Spanning 17 acres in Farmington, a suburb of Hartford, the property centers on a palatial Colonial-style home that covers nearly 52,000 square feet. Bells and whistles abound, as the 1980s mansion holds 21 bedrooms, 25 bathrooms, a night club, poker room, movie theater, recording studio and conference room.
A grand foyer – whitewashed save for some cherry wood accents – opens the opulent floor plan with dual staircases and tile floors. Coffered ceilings top the formal living room, and a chandelier hangs over the kitchen.
The tiered master suite takes in leafy views through oversized windows and expands to a marble-splashed bathroom with a spa tub.
Elsewhere, an indoor basketball court is emblazoned with a logo for G-Unit, a hip-hop group 50 Cent formed with Tony Yayo and Lloyd Banks in the early 2000s. Another highlight comes downstairs, where an indoor swimming pool set into a brick patio is lined with walls of glass and clerestory windows.
A second pool, complete with a grotto, is found out back.

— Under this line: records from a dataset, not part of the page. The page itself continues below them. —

Calculated properties

With sX-LDA, we obtain for tetragonal Ti-W-Mn compound Ti5WMn4 (space group P4/mmm, #123) (pressure: 4 GPa) a computed band gap of 0.00 eV.

Calculations on Al3ScO6 (space group R-3) with hybrid DFT (HSE06) yield a computed band gap of 6.23 eV.

Calculations on Ca5S4Se (space group C2/m) (+1.5% shear strain between [001] and [010]) with hybrid DFT (HSE06) yield a computed band gap of 3.25 eV.

With HSE06+D3(BJ), we obtain for trigonal ordered CrS1.5Se0.5 (space group P3m1, #156) a computed band gap of 0.65 eV.

Calculations on tetragonal Cr-Ni-Ag compound Cr2NiAg (space group P4/mmm, #123) with HSE03 yield a computed band gap of 0.00 eV.

With hybrid DFT (HSE06), we obtain for tetragonal Ag-Al compound Ag5Al2 (space group I4/mmm, #139) (pressure: 7.5 GPa) a computed band gap of 0.00 eV.

Calculations on Cd4HgS4Te (space group Cm) (+0.8% biaxial strain in the (001) plane) with DFT (r2SCAN) yield a computed band gap of 0.57 eV.

With hybrid DFT (HSE06), we obtain for monoclinic Sc4GaSeS2 (space group P2/m, #10) a computed band gap of 0.00 eV.

With mBEEF, we obtain for orthorhombic francium bismuth antimonide Fr9Bi2Sb (space group Immm, #71) a computed band gap of 0.27 eV.

Measurements on unstrained TiO2 (phase not stated) find a band gap of 3.2 eV (pure). Calculations on ramsdellite-type titanium(IV) oxide (ε_biax = +2% in the (100) plane, all other strains zero) with GW (G0W0 from r2SCAN) yield a computed band gap of 4.02 eV.

Calculations on triclinic ordered Sc0.25Ga0.25Al0.5N (space group P1, #1) with DD-r2SCANH yield a computed band gap of 5.16 eV.

In the lab, unstrained Ag3AsO4 (P-43n) shows a band gap of 1.6 eV (powder). Calculations on Ag3AsO4 (space group R3c) (+1% uniaxial strain along [11-20]) with SCAN yield a computed band gap of 0.29 eV.

Calculations on Pt7Pd (space group Fm-3m) with optB86b-vdW yield a computed band gap of 0.00 eV.

Calculations on rhombohedral titanium ruthenium oxide TiRuO3 (space group R3c, #161) with DFT (r2SCAN) yield a computed band gap of 0.64 eV.

Calculations on monoclinic C8H18As2O4 (space group C2/m, #12) (pressure: 4 GPa) with HSE06+D3 yield a computed band gap of 5.28 eV.

Experiment gives K2Ti4O9 (C2/m) a band gap of 3.54 eV (optical absorption edge). With r2SCAN+D3(BJ), we obtain for monoclinic potassium tetratitanate (K2Ti4O9) (space group C2/m, #12) a computed band gap of 3.59 eV.

With DFT (r2SCAN), we obtain for tetragonal spinel ZnV2O4 (ε_biax = +3% in the (100) plane, all other strains zero) a computed band gap of 0.00 eV.

With hybrid DFT (HSE06), we obtain for tetragonal scandium zirconium nitride Sc4ZrN5 (space group I4/m, #87) a computed band gap of 0.00 eV.

In the lab, In0.5Ga0.5N (alloy, wurtzite, P63mc) shows a band gap of 1.75 eV (film, 295 K, optical absorption). With r2SCAN0, we obtain for rhombohedral ordered In0.5Ga0.5N (space group R-3m, #166) a computed band gap of 2.96 eV.

Calculations on V2ReS6 (space group Cm) with r2SCAN-L yield a computed band gap of 0.00 eV.

With DD-r2SCANH, we obtain for monoclinic barium aluminum oxide BaAl4O7 (space group C2/c, #15) (uniaxial strain ∥ [001]: +3.6%) a computed band gap of 7.50 eV.

With DD-RSH-CAM, we obtain for rhombohedral Li3WO3H3 (space group R3, #146) a computed band gap of 6.06 eV.

With vdW-DF-C09, we obtain for triclinic cesium lead oxide Cs2PbO2 (space group P-1, #2) a computed band gap of 1.82 eV.

Calculations on BeZnHg3Te5 (space group Pm) (-3% biaxial strain in the (001) plane) with hybrid DFT (HSE06) yield a computed band gap of 0.72 eV.

In the lab, Al2SiO5 (P-1) shows a band gap of 9.4 eV (kyanite, 300 K, normal-incidence specular reflectance). Calculations on kyanite (Al2SiO5) with r2SCAN+D4 yield a computed band gap of 6.64 eV.

With HSE06+D3(BJ), we obtain for orthorhombic C6H15Cl3CuN2O (space group Pna21, #33) (pressure: 1.5 GPa) a computed band gap of 3.26 eV.

With DFT (PBEsol), we obtain for tetragonal ruthenium iron zinc carbide RuFe2ZnC (space group P4/mmm, #123) a computed band gap of 0.00 eV.

In experiments on unstrained Ti (P63/mmc), the band gap is 0 eV (a metal, no gap). Calculations on α-titanium (space group P63/mmc, #194) (biaxially strained by -0.5% in the (11-20) plane) with LAK yield a computed band gap of 0.00 eV.

With RS-DDH, we obtain for RbBaRhF6 (space group F-43m) a computed band gap of 6.93 eV.

With hybrid DFT (HSE06), we obtain for V3S2Te4 (space group P3m1) (spins alternating (11-20) planes) a computed band gap of 0.00 eV.

With LAK, we obtain for rhombohedral Ba-Sr-Rh-Pb compound BaSrRhPb (space group R3m, #160) a computed band gap of 0.00 eV.

With PBEsol+DMFT, we obtain for cubic Mg-Ni-Ga compound MgNi2Ga (space group Fm-3m, #225) (in the MgPd2Ga lattice) a computed band gap of 0.00 eV.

The expansive grounds also have a helicopter pad, a pond, a guesthouse and gardens.
After he declared bankruptcy in 2015, court records revealed that the rapper was spending around $72,000 per month on mortgage and maintenance for the property.
Jennifer Leahy of Douglas Elliman handled both ends of the deal, according to the Wall Street Journal.
50 Cent, whose real name is Curtis James Jackson III, was discovered by Eminem and Dr. Dre, who helped produced his debut album “Get Rich or Die Tryin’.” The 43-year-old has released five studio albums and 10 mixtapes, with hits including “In da Club,” “21 Questions” and “Candy Shop.”